Review by Madelyn Ritrosky
I’m a sucker for a good romance and that’s what The Illusionist is. But it’s also more. It’s a good mystery, set in Vienna a century ago in what was the Austro-Hungarian Empire prior to World War I.
Forbidden romance... There’s something ageless and alluring about that, and it is the driving force of The Illusionist both for the plot and the central character.
Eisenheim is an illusionist, a magician and talented showman, played by Edward Norton. But he had the bad luck to be born a cabinetmaker’s son, for the love of his life is Princess Sophie (Jessica Biel), the unattainable lover whose blueblood family would never allow a match with a peasant.
Well, she’s not truly unattainable. In flashback, we learn that they enjoyed clandestine meetings as teenagers, becoming each other’s first love. When the young lovers are about to be discovered and torn apart, she pleads for him to use his special talents and make them disappear. Of course, he cannot. But, first love turns out to be true love.
When they meet fifteen years later, Eisenheim is now an accomplished illusionist drawing large audiences and Sophie is about to be roped in as fiancé to nasty Prince Leopold (Rufus Sewell) which means, of course, that Eisenheim and Sophie must tempt fate. Will they win? Or do things go horribly awry?
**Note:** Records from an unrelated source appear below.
DFT results

compound; space group; system; theory; remark; ΔEf [eV/atom]; observed
Ga2In2SSe3; -; two-dimensional structure; PBE+D3(BJ); doubtful: it includes the strain energy of another functional's geometry; -0.47; -
Zn5MgTe6; R3; -; GGA-PBE; doubtful: it includes the strain energy of another functional's geometry; -0.52; -
NbAlLu4O10; Cc; -; r²SCAN+D3(BJ); doubtful: it includes the strain energy of another functional's geometry; -3.51; -
Pd2RuMn; Pmmm; -; PET-OMat-S (machine-learned potential); not the ground state; 0.07; -
NaBiHf2O6; Fm-3m; -; SevenNet-l3i5 (machine-learned potential); -; -2.53; -
3R-WS2; R3m; -; AM05; doubtful: it includes the strain energy of another functional's geometry; -0.97; WS2 (P63/mmc): formation enthalpy -62 kcal/mol (298 K)
VRb2O3; Cmce; -; PBE+U; -; -2.23; -
NbBiO4; Cmmm; -; GGA-PBE; -; -2.01; -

DFT results

SevenNet-l3i5 (machine-learned potential) predicts that ScTiPt<sub>2</sub> (space group Pmma) has a lowest zone-center optical phonon frequency (negative if imaginary) of 57.18 cm-1.

DFT (r2SCAN) predicts that W<sub>5</sub>Mo<sub>4</sub> (space group I4/mmm) (biaxially strained by -1% in the (100) plane) has a lowest zone-center optical phonon frequency (negative if imaginary) of 122.6 cm-1.

DFT (r2SCAN) predicts that IrAu<sub>3</sub> (space group Pm-3m) (remark: doubtful) has an electrical resistivity at 300 K of 17.2 μΩ-cm.

MACE-MPA-0 (machine-learned potential) gives ScGa<sub>2</sub>AlN<sub>4</sub> (space group Amm2) (+1.5% uniaxial deformation along [100], cell otherwise fixed) an energy difference ΔE with respect to the unstrained lattice of 2.458 meV/atom and a longitudinal stress in uniaxial tension (+) or compression (−) of 4.257 GPa.

HISS gives Ga<sub>3</sub>Al<sub>2</sub>As<sub>4</sub>Sb (space group Cm) a computed electronic band gap of 1.94 eV.

hybrid DFT (HSE06) gives MgRuGa (space group I4mm) an elastic Debye temperature θ<sub>D</sub> of 405.7 K.

hybrid DFT (HSE06) gives LiMgCuSn (space group F-43m) an electronic DOS in a window of about ±0.2 eV centered on the Fermi energy of 0.146 states/eV per atom, a Hill shear modulus of 32.22 GPa, an E<sub>VRH</sub> of 81.88 GPa, a single-crystal elastic constant C11 of 77.30 GPa, a single-crystal elastic constant C12 of 50.60 GPa and a single-crystal elastic constant C44 of 57.28 GPa.

hybrid DFT (HSE06) gives Pd<sub>3</sub>In (space group Pm-3m) (biaxially strained by +1.5% in the (111) plane) a lowest zone-center optical phonon frequency (negative if imaginary) of 109.1 cm-1.

DFT (r2SCAN) gives ZnTe (space group P6422) (-1.2% biaxial strain in the (11-20) plane) an energy difference ΔE with respect to the unstrained lattice of 2.538 meV/atom and a ⟨σ<sub>∥</sub>⟩ (tension positive) of -1.318 GPa.

DFT (LDA) predicts that C<sub>2</sub>BiSbO<sub>6</sub> (space group R3m) has a Γ-point frequency of the computational cell's topmost phonon branch of 1512 cm-1.

DFT (r2SCAN) predicts that ZB GaAs (applied [001]–[110] shear of +6.75%) has an energy difference ΔE with respect to the unstrained lattice of 19.50 meV/atom and a shear stress σ<sub>s</sub> of 4.061 GPa.

hybrid DFT (HSE06) gives Cu3Al3SeS5 (space group P31m) a cell volume per atom of 19.4 Å³/atom.

DFT (r2SCAN) gives Ti<sub>4</sub>RhPd (space group P4/mmm) a c-axis resistivity–mean free path product of 23.96 10⁻¹⁶ Ω m².

DFT (r2SCAN) gives Y2Mn2Ga (space group Cmmm) a heat of formation of 0.04 eV/atom.

DFT (PBEsol) gives HfZrCuZn (space group P4mm) an orientation-averaged ρλ product of 11.85 10⁻¹⁶ Ω m², an ab-plane ρ × λ of 10.97 10⁻¹⁶ Ω m², a c-axis resistivity–mean free path product of 14.11 10⁻¹⁶ Ω m², a Poisson's ratio (Hill) of 0.375, a longitudinal acoustic velocity (polycrystalline average) of 4.216 km s⁻¹ and a transverse sound velocity v<sub>t</sub> of the polycrystalline aggregate of 1.884 km s⁻¹.

optB88-vdW+U gives VTe<sub>2</sub> (space group P-6m2) a computed electronic band gap of 0.00 eV.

The other ingredient in the mystery mix is Chief Inspector Uhl, played by Paul Giamatti. The inspector straddles the line of royal henchman and public servant dedicated to justice, with Eisenheim constantly pushing him to take the high road for his own personal reasons. Just as Uhl constantly both pushes and advises Eisenheim, for the prince wants nothing good for his woman’s lover.
The Illusionist has a wonderful, turn-of-the-last-century feel, shot in Prague, and full of dark scenes with Eisenheim performing his magic. I particularly liked the opening credit sequence, with a sepia-toned overlay to rather fuzzy, slow-moving, sketch-type images that dissolve into quick long shots of people in the streets. It does capture the feel of very old film sequences from the time, prior to 1915, when simple street shots of moving people and vehicles were enough to engage film’s earliest audiences.
And The Illusionist has enough romance, enough mystery, and enough historical elegance to engage audiences of today. The Illusionist opens in theaters on Friday, August 18, 2006.